They are a stadium concessions staple and the subject of seventh-inning-stretch song lyrics. But for fans who are allergic to peanuts, attending the old ballgame becomes a life-or-death gamble — particularly in open-air parks where wind can carry peanut dust and shells farther than most routine fly balls.
Those willing to take the risk often resort to wiping down stadium chairs and armrests, plotting alternate routes to rest rooms to avoid piles of shells under nearby seats and asking neighboring fans not to toss shells on the ground in the first place. Often, the mere proximity to peanuts proves too intimidating. The fearful fans break for home before the onset of an anaphylaxic reaction, which may include swelling of the throat and tongue, making breathing difficult or impossible without immediate treatment.
Thanks in large part to the lobbying efforts of allergic fans, several sports organizations are now addressing their unfortunate plight. On April 27, the Minnesota Twins announced they would reserve a peanut-free seating section inside the Metrodome during four games this season. Last summer, the Canadian Football League's Edmonton Eskimos for the first time played their entire home schedule in a peanut-free Commonwealth Stadium. Considered drastic by some, these measures nonetheless have created safer environments and sound public relations. According to Jamie Farber, public relations manager for the Class A West Michigan Whitecaps, fans travel great distances to attend the one game each season during which Fifth Third Ballpark is peanut-free. "We have people coming from the other side of our state and from neighboring states specifically for this game," Farber says.
The Whitecaps have been earmarking such a date on their 70-game home schedule since 2003, but not without considerable effort. Cleaning crews work well into the night on the eve of the peanut-free game, scouring the stadium for peanuts and peanut residue in the seating bowl, the press box, even front-office desk drawers. Concessions items containing peanuts as an ingredient, such as candy bars and ice cream treats, are taken off site, as are any products whose packaging includes a disclaimer that they were produced in facilities where peanuts are processed. "We really want to make it as safe as possible," says Farber, adding that the idea stemmed from a mother whose son would be unable to attend a school field trip to the ballpark due to his peanut allergy. "She asked us to consider hosting a peanut-free day, and it was one of those things that we had never thought about," Farber says. "The more we thought about it, we concluded, 'Yes, peanuts are a part of baseball, but so are little boys.' It just seemed natural to get rid of peanuts at least for one day so it will be safe for all fans to come to the game."
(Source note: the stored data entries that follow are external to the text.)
DFT results

| Formula | Case | Theory | Remark | Result |
|---|---|---|---|---|
| β-Si₃N₄(0001) with 6.0 NH₂/nm² and 6.0 NH/nm² | gain peak (mostly the symmetric N-H stretch of hydrogen-bonded NH2 bonded to two Si) in the infrared difference spectrum (after less before, reacting groups only, field normal to the surface, 20 cm-1 line width) of the step N-MoF5* + NH3 → N-MoF4(NH2)* + HF (earlier: MoF6 binds at N-H and loses F as HF; one surface proton had also moved), cell covering 1.5 square nanometres | r2SCAN+rVV10 | not checked against measurements; the product may have lower forms | ΔIIR gained per cell (equal-height single line) 99 km/mol |
| amorphous InGaZnO4 (cooled at 270 K/ps) | Ga atom (bonded to 5 O; 3.61 Å from the defect) at interstitial H (charge -1; as a hydroxyl; nearest metals Ga at 2.2 Å, In at 2.6 Å, In at 2.6 Å, Zn at 2.9 Å and In at 3.4 Å) | LAK on r2SCAN geometries | such values missed their lab check; a learned potential made the glass; it may ionize in a larger cell; metals trap two of the electrons, and in HSE06 such forms are almost never as stable as charge +1 | ⁷¹Ga quadrupole coupling constant (C_Q) 12.2 MHz |
| amorphous SiO₂ with 4.1 OH/nm² | reaction O-H* + MoCl5 → O-MoCl4* + HCl at a full inhibitor layer of dichlorodimethylsilane (bound by SiMe2Cl2 + H* → SiC2H6Cl* + HCl; 2.8 per nm²), less one molecule per cell,, cell footprint 1.45 nm², gas pressure set to 10 Pa | transition-state theory on optB88-vdW//r2SCAN+rVV10 | not checked against measurements; one patch of a glass that a learned potential made; the slab has a lower form; with estimated vibrations | log10(r_net / s⁻¹) per site at 250 °C, competing reactions neglected -1.6; log10(r_net / s⁻¹) per site at 400 °C, competing reactions neglected -1.5; log10(r_net / s⁻¹) per site at 550 °C, competing reactions neglected -1.4 |
| amorphous phase of In-Ga-Zn-O with 2:1:2 cation stoichiometry | O atom (bonded to 1 In and 2 Zn; to 2 In and 1 Zn without the defect; 3.01 Å from the defect) at an O vacancy (charge +2; the missing O was bonded to 1 Ga and 3 Zn; nearest metals Ga at 2.1 Å, Zn at 2.2 Å, Zn at 2.3 Å, Zn at 2.7 Å and Zn at 3.2 Å) | HSE06 on r2SCAN geometries | such values missed their lab check; a learned potential made the glass; includes a lasting rearrangement of the glass | ¹⁷O QCC (C_Q) 2.57 MHz |
| reaction Al(acac)(CH3)* → Al(acac)* + CH3* on Mo(110) | acac: acetylacetonate | rev-vdW-DF2 | - | d(Al–C) at the transition state for the bond being cleaved 2.62 Å; transition-state imaginary-mode wavenumber with immobile slab atoms, sign dropped 149 cm⁻¹; net adsorbate charge at the transition state from Bader analysis -1.25 e; zero-point energy correction to the forward activation energy -0.07 eV |
| amorphous In-Zn oxide (In:Zn = 1:2) | H atom (neighbours Zn at 1.65 Å (which has 3 O), In at 1.86 Å (4 O); nearest O at 2.59 and 2.60 Å) at interstitial H (charge -1; as H on metal; nearest metals Zn at 1.6 Å, In at 1.9 Å, Zn at 2.7 Å, Zn at 2.8 Å and Zn at 2.8 Å) | HSE06 on r2SCAN geometries | such values missed their lab check, which had only other elements; a learned potential made the glass; the structure isn't a minimum in HSE06; usually not the lowest form at this charge | ²H C_Q 0.055 MHz; quadrupole asymmetry parameter η 0.63 |
| Σ59 (7-13)[11-2] symmetric tilt grain boundary in fcc Ag | - | DFT (r2SCAN) | - | smallest distance between two Ag atoms 2.63 Å |
| the gas-phase reaction Al(CH3CH(CH3)O)(N(CH3)2)2 → Al(N(CH3)2)2 + CH3CH(CH3)O | - | r2SCAN-D4//PBE0-D3(BJ) | not checked against measurements | reaction enthalpy at 298 K 454.2 kJ mol⁻¹ |
| neutral Si atom interacting with a neutral Pd atom in vacuum | spin treatment: unrestricted, state: lowest found | scalar-relativistic r2SCAN | - | ⟨S**2⟩ at r = 1.8 Å 0.00; ⟨S**2⟩ at r = 2 Å 0.00 |
| rhombohedral Ni₃Se₂ | relaxed using the r2SCAN functional | r2SCAN + Boltzmann transport with a constant mean free path | not checked against measurements | Δρ⊥/ρ0 (orbital, averaged over three axes, Bλ = 100 T·nm) 0.47 %; Δρ⊥/ρ0 (orbital, averaged over three axes, Bλ = 1000 T·nm) 19 %; orbital magnetoresistance with field parallel to current (average of three axes, B times mean free path = 100 T nm) 0.14 %; orbital magnetoresistance with field parallel to current (average of three axes, B times mean free path = 1000 T nm) 5.1 % |
| H₂O₂/Rh(111) | - | detailed balance with unit sticking on rev-vdW-DF2 | this method missed its lab check on binding energies; some starts fell apart, so it may be short-lived | log10 of the rate constant for desorption in s⁻¹ at 200 °C 9.1; log10 of the rate constant for desorption in s⁻¹ at 300 °C 10.2; log10 of the rate constant for desorption in s⁻¹ at 400 °C 10.9 |
| Σ13(431)[-111] symmetric tilt GB in fcc Cu | - | RPBE | the same calculation in r2SCAN missed its lab check | grain boundary energy 0.760 J/m2 |
| a (001) superlattice of rutile TiO2 and HfO2 | 3 and 3 cation planes in turn, stress-free, space group Amm2, the ideal rutile cell's axes a ≤ b | DFT (LDA) | not checked against measurements; functionals give different space groups | lattice constant a 4.680 Å; b 4.680 Å; lattice parameter c 3.061 Å; V_cell/Z 33.52 Å³; maximum deviation of the cell angles from 90° 0.3 degrees |
| amorphous phase of In-Ga-Zn-O with 3:1:2 cation stoichiometry | O atom (bonded to 1 Ga and 3 Zn; 3.28 Å from the defect) at an O vacancy holding one H (charge +1; as H on metal; the missing O was bonded to 3 In and 1 Zn; nearest metals Zn at 1.8 Å, In at 2.1 Å, In at 2.5 Å, In at 2.6 Å and Zn at 3.6 Å) | DFT (r2SCAN) | such values missed their lab check; a learned potential made the glass | ¹⁷O QCC (C_Q) -1.96 MHz; quadrupole asymmetry parameter η 0.41 |
| wurtzite GaN with Sr on 12.5% of the cation sites and Ge on 12.5% of the cation sites | stress-free, one quasi-random Ga36Sr6Ge6N48 cell, single domain | hybrid DFT (HSE06) | the same calculation in r2SCAN+rVV10 missed its lab check | piezoelectric coefficient d33 3.1 pm/V; piezoelectric coefficient d31 -1.5 pm/V; piezoelectric coefficient d15 -3.9 pm/V; d33,f of a substrate-clamped film along the c axis 2.17 pm/V |
| gas-phase dissociation Ta(O)Me⁺ → TaO + CH3⁺ | - | ωB97M-V//ωB97X-D3(BJ) | not checked against measurements | ΔE of dissociation at 0 K 4.97 eV |
| Si(110) slab with H atoms on the remaining surface sites | band of the symmetric Si-Cl stretch of Cl bonded to Si (one mode per cell) at the reacting site after the step SiH2Cl2(g) → SiHCl2* + H* (at two bonded surface atoms (bare Ge and bare Ge)), cell covering 1.3 square nanometres | rev-vdW-DF2 | not checked against measurements; the product may have lower forms | out-of-plane IR intensity per cell 37 km/mol |
| the gas-phase ion-pair formation e⁻ + GeClI2 → GeI2⁺ + Cl⁻ + e⁻ | - | ωB97M-V//ωB97X-D3(BJ) | not checked against measurements | minimum energy thermochemically required for the reaction at 0 K 7.59 eV |
| reaction B₂H₆(g) + e⁻ → BH₃⁺(g) + BH₃(g) + 2e⁻ | - | ωB97M-V//ωB97X-D3(BJ) | not checked against measurements | minimum energy thermochemically required for the reaction at 0 K 13.49 eV |
| single Ta adatom on a free-standing pristine 1H-MoS₂ monolayer | - | rev-vdW-DF2 on r2SCAN+rVV10 geometries | the same calculation in r2SCAN+rVV10 missed its lab check | ΔETS for atom permeation, referenced to the gas-phase atom -1.30 eV |
| wurtzite-type AlN with calcium substituted on 16.7% and vanadium on 8.33% of the cation sites | cell and ions relaxed to zero stress, single Al₃₆Ca₈V₄N₄₈ SQS cell | DFT (r2SCAN) | - | static dielectric constant perpendicular to c at fixed strain 10.30; low-frequency dielectric constant for E ∥ c, clamped cell 11.79 |
| an extra Ru atom in fluorosilicate glass (SiOF) with 7% F | Fermi level at mid-gap | r2SCAN+rVV10 on r2SCAN geometries | not checked against measurements; the glass is a bond-switching model | thermodynamically stable charge state 1 e |
| reaction Co(Me-amd)2(g) + 4/3 AlH(CH3)2(g) → CoAl(s) + 1/3 AlH2(Me-amd)(g) + 5/3 CH3CN(g) + 13/6 C2H4(g) + 5/3 HCN(g) + 25/6 H2(g) | Me-amd: N,N'-dimethylacetamidinate | ωB97M(2) with measured sublimation enthalpies and rev-vdW-DF2's formation energy of the solid | the same calculation in ωB97M-V missed its lab check | heat of reaction at 298 K (ΔH) 2.20 eV |
| TiF4 adsorbed on hydroxylated monoclinic HfO2(-111), with 2.3 terminal OH and 2.3 bridging OH per nm² | coverage 0.76 per nm², intact | RPBE-D3//r2SCAN+rVV10 | not checked against measurements; distant slab atoms move, so it may depend on the cell's size | E_ads (negative for stable adsorption) -1.84 eV |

## Y5SiSe4 in I4/m
r2SCAN meta-GGA results
resistivity times mean free path along worst axis: 19.5 ×10⁻¹⁶ Ω m²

First-principles data

[GGA-PBEsol] Ti2FePdSb2 (I-42d), at 2.5 GPa: average volume per atom = 17.5 Å³ per atom
[HISS] epsilon-Ag3Sn (Pmmn), -1% biaxial strain in the (100) plane: theoretical bandgap energy = 0.00 eV; vs experimental value: unstrained Ag3Sn (Pmmn): band gap 0 eV (a metal, no gap)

YLuN2 (space group P-3m1), +1.2% biaxial strain in the (0001) plane by PET-MAD-S 1.6 (machine-learned potential) → energy relative to the unstrained cell 4.532 meV/atom, mean in-plane stress, positive in tension 4.266 GPa
tetragonal Mg5PdIn2 (space group I4/mmm), (001)-plane biaxial strain: +1% by mBEEF → energy relative to the unstrained cell 0.934 meV/atom, mean in-plane stress, positive in tension 0.828 GPa
trigonal Pb5SnSe6 (space group P-3m1), [0001] axis strained uniaxially by +2% by SG4 → energy relative to the unstrained cell 1.579 meV/atom, uniaxial stress, positive in tension 0.935 GPa
trigonal NbMo3Se7Te (space group P3m1), under biaxial strain of +2% in the (0001) plane, other dimensions fixed by rev-vdW-DF2 → energy relative to the unstrained cell 9.931 meV/atom, mean in-plane stress, positive in tension 3.753 GPa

Task: estimate the SCAN+rVV10 result for the Be_{Mg} defect in chalcopyrite magnesium silicon diphosphide (1 in 10).
Answer: theoretical width of the largest electronic gap close to E_F 1.623 eV and theoretical energy separation between the highest filled and lowest empty states 1.623 eV
In experiments on undoped MgSiP2 (chalcopyrite, I-42d), the band gap is 2.34 eV (UV-vis-NIR transmittance).

Task: estimate the r²SCAN+SOC result for Rh3Ir7 (010) in C2/m, no. 12 (5.7 Å film).
Answer: density of states N(E) averaged over approximately E_F ± 0.2 eV 1.284 states/eV per atom

Q: What does PET-OMat-S (machine-learned potential) give for the Al_{Ga} defect (site 5 of 6) in Ga6InP2As5 in Imm2, no. 44 (1 in 12)?
A: The energy of substitution is -0.35 eV.

Task: estimate the GGA-PBEsol result for the In_{Zn} defect in chalcopyrite zinc silicon diarsenide (1 in 8).
Answer: theoretical width of the largest electronic gap close to E_F 0.921 eV and theoretical energy separation between the highest filled and lowest empty states 0.000 eV
As measured, undoped ZnSiAs2 (chalcopyrite, I-42d) has a band gap of 1.74 eV (300 K).

Task: estimate the HSE06 hybrid DFT result for the Pb_{Mg} defect in InTi4MgC2 in P-6m2, no. 187 (1 in 4) (remark: doubtful: it includes the strain energy of another functional's geometry).
Answer: energy of substitution -1.41 eV

Q: What does HSE06 hybrid DFT give for Zn2PdTi (110) in F-43m, no. 216 (6.5 Å film) (remark: doubtful: it includes the strain energy of another functional's geometry)?
A: The surface energy σ is 1.61 J/m2.

Task: estimate the vdW-DF-cx result for a (110)-oriented film of Ru2WTi3 (about 9 Å thick, with Pt for the outermost Ru).
Answer: work function Φ 4.16 eV

Q: What does BEEF-vdW give for V6Ta7 in R-3m, no. 166?
A: The density of states N(E) averaged over approximately E_F ± 0.4 eV is 1.043 states/eV per atom.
Task: estimate the PET-OMat-S (machine-learned potential) result for HfN$_{3}$TiZr (space group P3m1).
Answer: atomic volume 11.2 Å^3/atom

Farber admits that the Whitecaps can't guarantee that on that one day peanuts won't be smuggled into the stadium, even though security personnel regularly screen for carry-in food and beverage items. (In Edmonton, a P.A. announcement piped outside Commonwealth Stadium alerts fans approaching the turnstiles that they will be checked for weapons, alcohol and peanuts.)
The Whitecaps promote peanut-free day via press releases, pocket schedules and the sympathetic pen of a local sports editor whose son suffers from a peanut allergy. "We have also submitted information to different allergy network web sites," adds Farber, who says word of mouth has been a big reason why peanut-free day attendance has grown steadily over the years from just "one or two kids" in 2003. Meanwhile, allergy-free Whitecaps fans have been welcoming. "We have found our fans to be very supportive," Farber says. "People do want their baseball with peanuts, but they understand that for one game they can go without."